Claiming Damages in Multimodal Transport: A Need for Harmonisation

Simone Lamont-Black | Ost Colloquium: Multimodal Transport

Multimodal transport operates in a context of carriage law largely governed or at least influenced by unimodal conventions. The interaction of these unimodal regimes leads to unnecessary multi-layered complexities, overlapping legal instruments, and results in lacunae for multimodal transport. Although several contractual solutions have been used in practice to minimise these inherent problems, the mandatory nature of these unimodal conventions limits the scope of contractual provisions and leads to uncertainty. A cargo claimant thus faces many hurdles in establishing and making a valid claim arising out of a multimodal carriage contract.

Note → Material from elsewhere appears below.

According to r²SCAN, an O vacancy near the interface of monoclinic HfO2 with its (001) face on amorphous SiO2 (a-SiO2 side, 2.0 Å from interface 1, site with 2 Si nearest neighbors) (remark: one site in one model; a metastable level in HSE06; a nearby site is lower; a lower state of another sort isn't counted; the same calculation in HSE06 missed its lab check) has a (+1/0) charge transition level above the VBM of monoclinic HfO2 of 3.29 eV.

It is accepted that most claimants will be represented by a cargo insurer and thus may be somewhat removed from the claims procedure and the loss incurred, compared to the uninsured. However, irrespective of whether we narrowly categorise the issue as one between insurers fought by their specialised claims departments, the complex legal framework is extremely unsatisfactory. For a one-time shipper, small exporter, or freight forwarder, who may not be able to avail itself of the same resources as a cargo insurer, the difficulties resulting from this legal patchwork may prove insurmountable. Practitioners still come across cases where either inadequate cargo insurance or no insurance was purchased.